------ SOURCE TEXT ------
The result should be a boolean array telling you if each bond crosses a periodic boundary. This boolean array can be passed to nlist.filter to drop bonds that cross the boundary.

Optimox commented 3 years ago

Thanks very much @bdice.

Just to be sure I understand:

Optimox commented 3 years ago

I think I don't fully understand what box.wrap does.

Here is a minimal code that shows something I don't get:

import numpy as np
import freud

Lx = 5
Ly = 10
N_points = 100

random_points = np.zeros((N_points, 3))

random_points[:, 0] = np.random.uniform(-Lx/2, Lx/2, N_points)
random_points[:, 1] = np.random.uniform(-Ly/2, Ly/2, N_points)
box = freud.box.Box(Lx=Lx, Ly=Ly, is2D=True)
wrapped_points = box.wrap(random_points)

print("This should be true but I get : ", (random_points==wrapped_points).all())

Since all the points I created are already inside the main box, how can it be that wrapping them changes their positions?
------
_QUESTIONS_:
- A) List the names of all the variables that are given a whole number as their value in the code of the forum thread.
- B) According to the forum thread, what can the boolean array be passed to in order to drop bonds that cross the boundary?
------ RECORDS ------
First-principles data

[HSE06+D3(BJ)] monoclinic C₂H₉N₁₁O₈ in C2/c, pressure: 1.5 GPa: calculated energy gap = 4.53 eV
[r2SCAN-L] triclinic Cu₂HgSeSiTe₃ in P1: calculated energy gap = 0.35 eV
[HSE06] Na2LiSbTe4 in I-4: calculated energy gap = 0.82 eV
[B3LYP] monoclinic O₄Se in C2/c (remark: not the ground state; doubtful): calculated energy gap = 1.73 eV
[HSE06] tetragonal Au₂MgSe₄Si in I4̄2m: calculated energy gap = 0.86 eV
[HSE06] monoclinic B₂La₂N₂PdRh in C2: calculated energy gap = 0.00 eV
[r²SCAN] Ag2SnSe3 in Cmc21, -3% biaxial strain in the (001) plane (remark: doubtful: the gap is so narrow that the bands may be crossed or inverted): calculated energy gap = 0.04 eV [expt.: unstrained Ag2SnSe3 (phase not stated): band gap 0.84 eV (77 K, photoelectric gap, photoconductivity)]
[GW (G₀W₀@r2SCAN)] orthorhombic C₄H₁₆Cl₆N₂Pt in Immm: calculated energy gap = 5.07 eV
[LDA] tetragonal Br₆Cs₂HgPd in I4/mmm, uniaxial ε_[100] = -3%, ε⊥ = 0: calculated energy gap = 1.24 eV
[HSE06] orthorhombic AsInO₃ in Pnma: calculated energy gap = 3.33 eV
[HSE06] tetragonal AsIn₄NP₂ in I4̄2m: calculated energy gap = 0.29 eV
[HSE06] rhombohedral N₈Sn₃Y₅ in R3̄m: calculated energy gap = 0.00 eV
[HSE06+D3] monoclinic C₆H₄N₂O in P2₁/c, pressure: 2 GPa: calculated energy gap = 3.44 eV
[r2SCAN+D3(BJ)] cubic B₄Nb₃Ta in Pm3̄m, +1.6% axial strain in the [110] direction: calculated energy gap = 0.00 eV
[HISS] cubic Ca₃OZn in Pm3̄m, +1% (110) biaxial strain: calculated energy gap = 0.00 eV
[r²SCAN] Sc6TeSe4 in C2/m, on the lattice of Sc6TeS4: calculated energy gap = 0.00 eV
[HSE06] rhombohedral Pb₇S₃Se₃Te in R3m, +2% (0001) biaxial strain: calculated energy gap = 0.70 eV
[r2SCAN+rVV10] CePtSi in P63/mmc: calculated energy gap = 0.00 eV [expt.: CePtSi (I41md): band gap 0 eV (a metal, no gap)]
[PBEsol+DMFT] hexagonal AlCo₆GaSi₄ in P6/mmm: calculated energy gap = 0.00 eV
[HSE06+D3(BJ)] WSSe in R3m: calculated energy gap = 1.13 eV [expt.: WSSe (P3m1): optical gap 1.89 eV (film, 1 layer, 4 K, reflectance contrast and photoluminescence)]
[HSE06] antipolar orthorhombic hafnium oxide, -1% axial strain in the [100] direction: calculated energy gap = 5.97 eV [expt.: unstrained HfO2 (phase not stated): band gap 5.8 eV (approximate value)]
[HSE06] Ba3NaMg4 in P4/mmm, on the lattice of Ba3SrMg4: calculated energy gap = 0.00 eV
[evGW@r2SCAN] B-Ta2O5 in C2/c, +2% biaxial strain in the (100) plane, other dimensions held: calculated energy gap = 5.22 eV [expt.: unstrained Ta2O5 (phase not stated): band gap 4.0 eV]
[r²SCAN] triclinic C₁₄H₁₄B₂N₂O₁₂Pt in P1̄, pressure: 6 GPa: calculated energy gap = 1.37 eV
------
------ RECORDS ------
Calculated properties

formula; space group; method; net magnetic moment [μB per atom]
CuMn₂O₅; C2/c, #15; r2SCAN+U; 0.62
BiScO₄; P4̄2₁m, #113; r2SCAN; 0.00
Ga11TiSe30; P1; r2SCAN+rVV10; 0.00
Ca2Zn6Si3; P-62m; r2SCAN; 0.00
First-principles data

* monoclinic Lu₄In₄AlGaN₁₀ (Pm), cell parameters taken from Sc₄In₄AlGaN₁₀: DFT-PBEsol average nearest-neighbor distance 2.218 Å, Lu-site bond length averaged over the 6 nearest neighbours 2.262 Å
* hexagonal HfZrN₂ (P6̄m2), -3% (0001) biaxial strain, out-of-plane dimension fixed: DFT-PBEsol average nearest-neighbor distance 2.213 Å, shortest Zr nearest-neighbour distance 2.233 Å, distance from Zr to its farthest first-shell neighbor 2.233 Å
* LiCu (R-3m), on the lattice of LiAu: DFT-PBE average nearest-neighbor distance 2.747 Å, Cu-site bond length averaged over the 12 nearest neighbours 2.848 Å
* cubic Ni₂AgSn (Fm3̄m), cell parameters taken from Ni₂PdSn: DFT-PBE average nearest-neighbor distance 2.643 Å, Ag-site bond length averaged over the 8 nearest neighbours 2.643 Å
------
_RESULTS_:
- A) Lx, Ly, N_points

- B) nlist.filter